> Work request
According to the passage about the new invertor, which name appears on the sticker that covers the Cotek legend?

Well, I got me a new invertor. I found an electrical contractor not far off the path I had to take to work out in Reading (some 2 hours drive away). It wouldn't have been worth going out there otherwise but I get expenses paid on mileage away from my usual office.

It's the same Cotek SK1000 1kW pure sine invertor that the other vendor couldn't get but this lot had re-badged it as their own. How did I know it was really a Cotek? They didn't bother to reprint the manual and that still says Cotek all over it and you can even see the Cotek legend under the "Antares" sticker on the invertor!

Anyway, hopefully this means that they will honour their 2 year warranty rather than other suppliers who just offer 1 year and if it goes wrong in the second year you have to send it back to Cotek in Taiwan!

Once I started to read the cabling instructions I began to wonder if I should have gone for a 24V system... It's not easy to find 2 AWG cable in my home town. The local auto shop only sold cut lengths of 4 and 8 but then I noticed that it was actually cheaper per meter to buy a diesel truck booster cable set as that is 35mmsq cable so was good enough for the 150A required. As I only needed 80cm of the 4.5m boosters I'd also have lots left over for battery jumpers and so on if I get more batteries later, so it seemed good value. I also bought some 8 AWG for wiring up the in-line fuses. I couldn't find anything like a 150A fuse & holder - the closest thing was a dubious looking blade fuse holder and a 80A maxi-fuse. Instead, I got three gold plated 5AG fuse holders from a car hi-fi shop and 40A fuses (ok that only makes 120A but it was either that or 60A fuses). Realistically, the pair of 70Ah batteries can't deliver 120A continuously so it doesn't matter and I haven't got that much solar power to keep such loads running anyhow.

Wiring up the invertor lugs was easy as it has #2 size cable rings. Wiring up the battery posts was a nightmare as the post holes are only chamfered and of a big enough diameter on one end so I had to turn the post terminals round and still then try to carefully push the stranded cable in without loads of it getting snagged and scrunching up outside the terminals.

> Given data
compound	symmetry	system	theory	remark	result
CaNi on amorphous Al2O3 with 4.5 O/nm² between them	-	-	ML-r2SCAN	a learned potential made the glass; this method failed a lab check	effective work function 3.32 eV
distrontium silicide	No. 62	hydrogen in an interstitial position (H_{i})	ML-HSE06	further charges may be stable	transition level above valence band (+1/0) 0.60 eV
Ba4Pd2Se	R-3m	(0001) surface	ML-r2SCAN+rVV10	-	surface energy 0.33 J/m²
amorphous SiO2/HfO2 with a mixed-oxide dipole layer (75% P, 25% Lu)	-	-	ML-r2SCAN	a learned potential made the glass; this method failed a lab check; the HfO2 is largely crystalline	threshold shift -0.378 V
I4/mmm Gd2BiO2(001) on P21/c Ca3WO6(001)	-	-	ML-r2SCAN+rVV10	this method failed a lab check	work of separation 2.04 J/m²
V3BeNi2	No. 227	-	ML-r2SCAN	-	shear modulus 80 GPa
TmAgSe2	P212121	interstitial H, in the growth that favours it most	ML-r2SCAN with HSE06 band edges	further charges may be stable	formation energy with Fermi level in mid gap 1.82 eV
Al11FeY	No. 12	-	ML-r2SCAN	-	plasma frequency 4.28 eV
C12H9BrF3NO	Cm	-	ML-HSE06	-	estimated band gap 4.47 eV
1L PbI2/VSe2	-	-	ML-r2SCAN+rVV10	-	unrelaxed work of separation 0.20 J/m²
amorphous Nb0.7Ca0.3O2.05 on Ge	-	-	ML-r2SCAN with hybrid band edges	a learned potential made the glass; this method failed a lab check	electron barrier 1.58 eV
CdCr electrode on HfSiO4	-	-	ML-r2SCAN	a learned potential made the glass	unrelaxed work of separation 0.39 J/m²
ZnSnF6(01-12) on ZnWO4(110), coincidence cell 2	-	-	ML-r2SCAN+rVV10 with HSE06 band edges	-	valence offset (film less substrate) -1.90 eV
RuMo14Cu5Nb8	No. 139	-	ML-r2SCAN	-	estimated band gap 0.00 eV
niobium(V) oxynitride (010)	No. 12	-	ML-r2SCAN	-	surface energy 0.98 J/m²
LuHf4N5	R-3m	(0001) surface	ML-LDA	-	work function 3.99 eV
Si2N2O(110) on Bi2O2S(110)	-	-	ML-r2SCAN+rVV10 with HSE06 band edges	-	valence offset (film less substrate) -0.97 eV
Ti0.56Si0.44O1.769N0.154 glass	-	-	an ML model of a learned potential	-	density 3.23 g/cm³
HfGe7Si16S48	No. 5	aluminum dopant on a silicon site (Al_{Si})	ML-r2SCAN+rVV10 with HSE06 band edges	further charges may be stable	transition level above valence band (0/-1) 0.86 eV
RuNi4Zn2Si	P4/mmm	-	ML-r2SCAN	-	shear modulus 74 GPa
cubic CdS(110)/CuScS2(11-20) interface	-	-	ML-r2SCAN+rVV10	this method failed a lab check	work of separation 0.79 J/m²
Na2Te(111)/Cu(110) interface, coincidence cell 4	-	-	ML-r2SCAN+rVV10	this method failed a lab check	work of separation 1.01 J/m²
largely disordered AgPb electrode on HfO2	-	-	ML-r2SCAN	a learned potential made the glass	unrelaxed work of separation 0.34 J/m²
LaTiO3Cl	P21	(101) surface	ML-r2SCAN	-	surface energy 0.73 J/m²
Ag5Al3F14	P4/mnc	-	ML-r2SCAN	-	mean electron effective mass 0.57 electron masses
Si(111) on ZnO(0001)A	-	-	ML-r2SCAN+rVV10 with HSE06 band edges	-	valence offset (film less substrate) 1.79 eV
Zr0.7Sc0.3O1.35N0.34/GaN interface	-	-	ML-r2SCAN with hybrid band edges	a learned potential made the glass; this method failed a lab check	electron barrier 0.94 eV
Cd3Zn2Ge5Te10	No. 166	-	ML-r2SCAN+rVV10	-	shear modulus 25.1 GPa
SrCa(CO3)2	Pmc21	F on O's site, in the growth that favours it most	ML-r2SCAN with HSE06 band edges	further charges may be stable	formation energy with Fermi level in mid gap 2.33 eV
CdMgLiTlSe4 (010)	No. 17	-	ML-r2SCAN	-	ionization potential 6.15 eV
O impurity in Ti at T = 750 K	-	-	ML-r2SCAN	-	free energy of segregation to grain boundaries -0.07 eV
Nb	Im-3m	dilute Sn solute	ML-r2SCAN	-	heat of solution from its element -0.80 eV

> Solution to the exercise
"Antares"